Public attitudes on the freedom of movement across EU borders were tapped through two different questions. The first asks how freely EU citizens should be allowed to enter the labour market of another member state. Overall, nearly half of the respondents (49.2%) argue that the domestic labour market should admit every legally resident citizen from the remaining member states, whereas 30.5% favour giving priority to natives, and 20.2% choose the intermediate option allowing foreigners to enter just as guest workers and only as long as they keep a job.
Poland (59.0%), Spain (49.6%) and Germany (51.0%) feature a level of support for openness above the EU6 average. The situation is different in France, where public opinion seems to be rather polarized: a relative majority (45.6%) of respondents support the notion of “French workers first”, whereas 40.0% would grant access to all foreign citizens legally resident in the country. Relatively high percentages of “pro-closure” respondents can also be found in Italy (32.2%) and Spain (31.1%).
The second question focuses on the right of access to social security benefits on the part of foreigners. 42.9% of respondents in the entire sample (including the United Kingdom) opt for full openness of their national welfare to foreigners, closely followed by those who think that only EU citizens should be entitled to the same rights as nationals (38.5%). The remaining 18.6% opt for not giving foreigners any access to social security.

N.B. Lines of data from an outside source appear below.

crystal & functional & remark & electron barrier [eV] \\
\hline
Au₂Ga on top of SiGe (110) & ML-r2SCAN with HSE06 band edges & this method failed a lab check & 0.89 \\
LaPd5 on H-terminated diamond(111) & ML-r2SCAN with HSE06 band edges & this method failed a lab check & 3.80 \\
HfH2 on SiGe(001) & ML-r2SCAN with HSE06 band edges & this method failed a lab check & 0.49 \\
NbC on top of AlGaAs₂ (110) & ML-r2SCAN with HSE06 band edges & this method failed a lab check & 0.72 \\
LaIr₅ on top of β-Ga₂O₃ (001) & ML-r2SCAN with HSE06 band edges & this method failed a lab check & 0.37 \\
Ca₅Si₃ on top of 4H-SiC (0001̄) & ML-r2SCAN with HSE06 band edges & this method failed a lab check & 2.42 \\
ErPt₂ on top of diamond (111) & ML-r2SCAN with HSE06 band edges & this method failed a lab check; 4f levels left out & 4.15 \\
LaTe on top of Si (100), with segregated Sr & ML-r2SCAN with HSE06 band edges & this method failed a lab check & 0.39 \\
Mg₃La on top of Si (110), with segregated Sb & ML-r2SCAN with HSE06 band edges & this method failed a lab check & 0.34 \\
NbS on top of 3C-SiC (100) & ML-r2SCAN with HSE06 band edges & this method failed a lab check & 0.10 \\
YRh₅ on top of AlN (0001) & ML-r2SCAN with HSE06 band edges & this method failed a lab check & 3.04 \\
ScRu on Ga2AsSb(001) & ML-r2SCAN with HSE06 band edges & this method failed a lab check & -0.08 \\
V₃B₂ on top of GaN (0001̄) & ML-r2SCAN with HSE06 band edges & this method failed a lab check & 0.73 \\
VP on top of InGaP₂ (001) & ML-r2SCAN with HSE06 band edges & this method failed a lab check & 0.90 \\
Zr₃Au on top of InGaP₂ (110) & ML-r2SCAN with HSE06 band edges & this method failed a lab check & 0.79 \\
NbTe2 on InAlAs2(110) & ML-r2SCAN with HSE06 band edges & this method failed a lab check & 0.70 \\
Pt₃Sn on top of GaAs (100) & ML-r2SCAN with HSE06 band edges & this method failed a lab check & 0.68 \\
GdB₂ on top of 4H-SiC (0001) & ML-r2SCAN with HSE06 band edges & this method failed a lab check; 4f levels left out & 1.33 \\
LaTe on top of diamond (100) & ML-r2SCAN with HSE06 band edges & this method failed a lab check & 4.17 \\
Mo3Os on AlP(110) & ML-r2SCAN with HSE06 band edges & this method failed a lab check & 0.61 \\
SrVO3 on 3C-SiC(001) & ML-r2SCAN with HSE06 band edges & this method failed a lab check & 0.37 \\
LaRh₂ on top of Ge (111) & ML-r2SCAN with HSE06 band edges & this method failed a lab check & 0.52 \\
Nb3Sn on AlGaAs2(001) & ML-r2SCAN with HSE06 band edges & this method failed a lab check & 0.87 \\
MoB on top of GaN (101̄0) & ML-r2SCAN with HSE06 band edges & this method failed a lab check & 0.93 \\
ScPt on top of AlN (0001̄) & ML-r2SCAN with HSE06 band edges & this method failed a lab check & 2.29 \\
NbRh3 on Cd2SeTe(001) & ML-r2SCAN with HSE06 band edges & this method failed a lab check & 0.17 \\
Ru₂P on top of ZnO (0001) & ML-r2SCAN with HSE06 band edges & this method failed a lab check & -0.21 \\
Ni₂B on top of InGaP₂ (001) & ML-r2SCAN with HSE06 band edges & this method failed a lab check & 0.88 \\
V₅Si₃ on top of AlN (0001) & ML-r2SCAN with HSE06 band edges & this method failed a lab check & 2.40 \\
ReB₂ on top of β-Ga₂O₃ (2̄01) & ML-r2SCAN with HSE06 band edges & this method failed a lab check & -0.21 \\
BeCu on 6H-SiC(0001) & ML-r2SCAN with HSE06 band edges & this method failed a lab check & 1.10 \\
ScB2 on ZnSe(110) & ML-r2SCAN with HSE06 band edges & this method failed a lab check & 0.73 \\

Neural-network predictions (not calculations)

With ML-r2SCAN, we obtain for ScCu$_{3}$S$_{2}$Br$_{4}$ (space group P3m1) an E$_{form}$ of -0.89 eV atom⁻¹.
compound & space group & case & theory & remark & result \\
\hline
ZnAu$_5$ & Pm-3m, No. 221 & - & ML-r2SCAN & - & bulk resistivity at room temperature 8.3 μΩ·cm \\
amorphous Pb64Fe36 oxide & - & - & ML-r2SCAN & a learned potential made the glass & static dielectric constant ε$_0$ 18.9 \\
Tl(0001) contact to ML ZrSe$_2$ & - & - & ML-r²SCAN+rVV10 & - & ideal work of separation (unrelaxed) 0.62 J/m^2 \\
TiMg$_2$Ba$_7$S$_{11}$ & R-3, No. 148 & - & ML-r2SCAN & - & predicted band gap 1.51 eV \\
Mn$_2$Se$_3$S & P-3m1, No. 164 & - & ML-r²SCAN+rVV10 & without LO-TO splitting & highest optical phonon frequency at Γ 325 1/cm \\
Y2HfZrTa2Al12 & P4/mmm & (110) surface & ML-r2SCAN & - & work function Φ 4.06 eV \\
Zn$_3$Nb$_3$C & Fd-3m, No. 227 & - & ML-r2SCAN & - & shear modulus G 118 GPa \\
W$_4$Ru$_2$Re$_2$O$_{21}$ & I-4m2, No. 119 & - & ML-r²SCAN+U+rVV10 & - & compression modulus 132 GPa \\
CuZn(110) on a wurtzite-structured AlN(10−10) substrate & - & - & ML-r²SCAN+rVV10 with HSE06 band edges & - & n-type Schottky barrier 3.08 eV \\
PtBe$_2$Se$_3$ & P4$_2$/mmc, No. 131 & - & ML-r2SCAN & - & compression modulus 88 GPa \\
Li6AlGaF12 & P21/c & - & ML-r²SCAN+rVV10 & - & compression modulus 69 GPa \\
(001)-oriented FeKAs surface & P4/nmm, No. 129 & from the bulk band edges & ML-HSE06 & - & ionization potential 2.07 eV \\
MoGaO$_4$ & P2$_1$/c, No. 14 & - & ML-HSE06 & - & ion-clamped dielectric constant 5.98 \\
ScOF & P21/c & - & ML-r2SCAN & - & average electron effective mass 4.3 m_e \\
PdIr$_9$AgGa$_6$Ca$_4$ & Imma, No. 74 & - & ML-r2SCAN & - & compression modulus 155 GPa \\
SbAs$_3$ & R3m, No. 160 & - & ML-HSE06 & - & predicted band gap 0.00 eV \\
Sb(0001) on a ζ-Fe2N-structured V$_2$C(111) substrate & - & - & ML-r²SCAN+rVV10 & this method failed a lab check & interface separation energy 1.96 J/m^2 \\
amorphous Be0.9Zr0.1O1.1 on 4H-SiC & - & - & ML-r²SCAN with hybrid band edges & a learned potential made the glass; this method failed a lab check & electron injection barrier 1.67 eV \\
tetragonal Ba$_2$ZrO$_4$(110)/orthorhombic PtGe(011) & - & - & ML-r²SCAN+rVV10 & this method failed a lab check & work of separation per unit area 1.22 J/m^2 \\
Sc4Os6AlSi & P-3m1 & - & ML-r2SCAN & - & compression modulus 212 GPa \\
(10-10)-oriented Zn$_9$Rh$_2$Tc surface & P6$_3$/mmc, No. 194 & - & ML-RPBE & - & hydrogen adsorption energy calculated with the RPBE functional -0.30 eV \\
HgCu$_2$GeTe$_2$Se$_2$ & Fmm2, No. 42 & - & ML-r2SCAN & - & ΔH$_f$ -0.20 eV atom⁻¹ \\
(101)-oriented Mn$_2$Sr$_2$OS$_2$F$_2$ surface & I4/mmm, No. 139 & - & ML-r2SCAN & - & surface energy γ 0.74 J/m^2 \\
(30-31)-oriented Cd$_3$Co$_2$La surface & P6/mmm, No. 191 & - & ML-r2SCAN & - & surface energy γ 0.99 J/m^2 \\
Q: What does ML-HSE06 hybrid DFT give for a (42-3)-oriented surface of Cd2Ge2As3P (space group #5) (from the bulk band edges)?
A: The valence band maximum below the vacuum level is 5.20 eV.

Task: estimate the ML-r2SCAN with HSE06 band edges result for Si at the C position in YAl3C3 (space group #186) (remark: further charges may be stable).
Answer: (+/0) CTL above the VBM 0.16 eV

Task: estimate the ML-r2SCAN meta-GGA result for Pt4AsTe3 (space group #166).
Answer: E_f -0.30 eV atom⁻¹

Q: What does ML-r2SCAN+rVV10 with HSE06 band edges give for the Nb(110)/SnS2 monolayer contact (remark: this method failed a lab check)?
A: The n-SBH is 1.06 eV.

Task: estimate the ML-r2SCAN meta-GGA result for Zr3Cu4Si2 (space group P-62m).
Answer: free-carrier plasma frequency 2.15 eV

Task: estimate the ML-HSE06 hybrid DFT result for SbB7O12 (space group #1).
Answer: electronic contribution to the dielectric constant 2.64

Task: estimate the ML-r2SCAN+rVV10 result for MgF2(110) [P4_2/mnm]/LaAlO3(10-14) [R-3c] (remark: this method failed a lab check).
Answer: work of separation per unit area 1.48 J m-2

Q: What does ML-r2SCAN meta-GGA give for RbV2(HPO4)(PO4) (space group #14) (at 300 K)?
A: The lattice thermal conductivity without isotope scattering is 2.36 W/mK.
Within an ML model of a learned potential, non-crystalline Si27.36Ta7.46Al0.71O44.48N19.98 is found to have a mass per unit volume of 3.75 g/cm^3.
Within ML-HSE06, Ba on K's site in CsKCu2TeS in Pmmn (remark: further charges may be stable) is found to have an acceptor ionization energy (0/-) of 2.41 eV.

Predictions of a model fitted to DFT.

Compound  Symmetry  Theory  Isochoric specific heat capacity (298 K) [J/g·K]
ZnGeSbAs  Cc  ML-r²SCAN+rVV10  0.281
CsSb₆I₃  R3̄c  ML-r²SCAN+rVV10  0.196
Fe2MgGeO6  R-3  ML-DFT (r2SCAN)  0.605
FeRhO₃  R3̄  ML-r²SCAN+U  0.451
BaRh₂Ge₂  I4/mmm  ML-DFT (r2SCAN)  0.240
Zr₃Ni₃Bi₄  P2₁/m  ML-DFT (r2SCAN)  0.187
Na2(OH)3At  P21/m  ML-r²SCAN+rVV10  0.497
CrBiF₆  R3̄  ML-r²SCAN+U  0.448
NaCrF₄  P2₁/c  ML-r²SCAN+U  0.816
K5Rb5Zn4O9  P-1  ML-DFT (r2SCAN)  0.500
Heusler GdAg₂In  -  ML-DFT (r2SCAN)  0.202
CaBi₂Se₄  R3̄m  ML-r²SCAN+rVV10  0.219
AgMgPO₄  I4̄  ML-DFT (r2SCAN)  0.534
PbMgCo(PO₄)₂  P1̄  ML-r²SCAN+U  0.456
MnH₂P₂O₇ (manganese dihydrogen diphosphate)  C2/c  ML-r²SCAN+U  0.725
Gd₃ZnN  Cmcm  ML-DFT (r2SCAN)  0.213
TiPSe  P2₁/c  ML-DFT (r2SCAN)  0.426
Ca₄Cd₄SnTe₂O₇  I4̄2d  ML-DFT (r2SCAN)  0.360
In₂Al  Fd3̄m  ML-DFT (r2SCAN)  0.283
K2P2S6  Immm  ML-r²SCAN+rVV10  0.644
Mg₄SbPTe  P2₁  ML-DFT (r2SCAN)  0.425
Ba₂TeO  R3̄m  ML-r²SCAN+rVV10  0.230
Ta20Cr5Se16S24  P63/mmc  ML-DFT (r2SCAN)  0.246
Ba₁₂Be₁₇O₂₉  F4̄3m  ML-DFT (r2SCAN)  0.441
Nb₃Pt  Pm3̄n  ML-DFT (r2SCAN)  0.200
C₆O  P3̄1c  ML-DFT (r2SCAN)  0.809
GeTi2Se6  R3  ML-r²SCAN+rVV10  0.327
K₄PbAs₂S₈  Ibam  ML-r²SCAN+rVV10  0.452
C8H4CuN4NiS4  P42/mmc  ML-r²SCAN+rVV10  0.720
Cs₆Hf₃Ge₂BrCl₂₁  Pmc2₁  ML-r²SCAN+rVV10  0.338
Li₃BiTe₃  R3̄  ML-r²SCAN+rVV10  0.264
Bi₂₃CuAl₈O₄₈  P1  ML-DFT (r2SCAN)  0.276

In Italy (55.8%), Spain (53.5%), Sweden (48.9%) and the UK (40.7%), the majority of respondents are in favour of granting foreigners unconditional access to welfare rights. By contrast, in Poland (50.8%), France (47.3%) and Germany (46.2%) the highest proportion of respondents opt for the intermediate position. The “closure” option is minoritarian in all countries surveyed. Nevertheless, in France this view is shared by slightly more than 20% of respondents and, not surprisingly, in the United Kingdom it reaches 32.4%.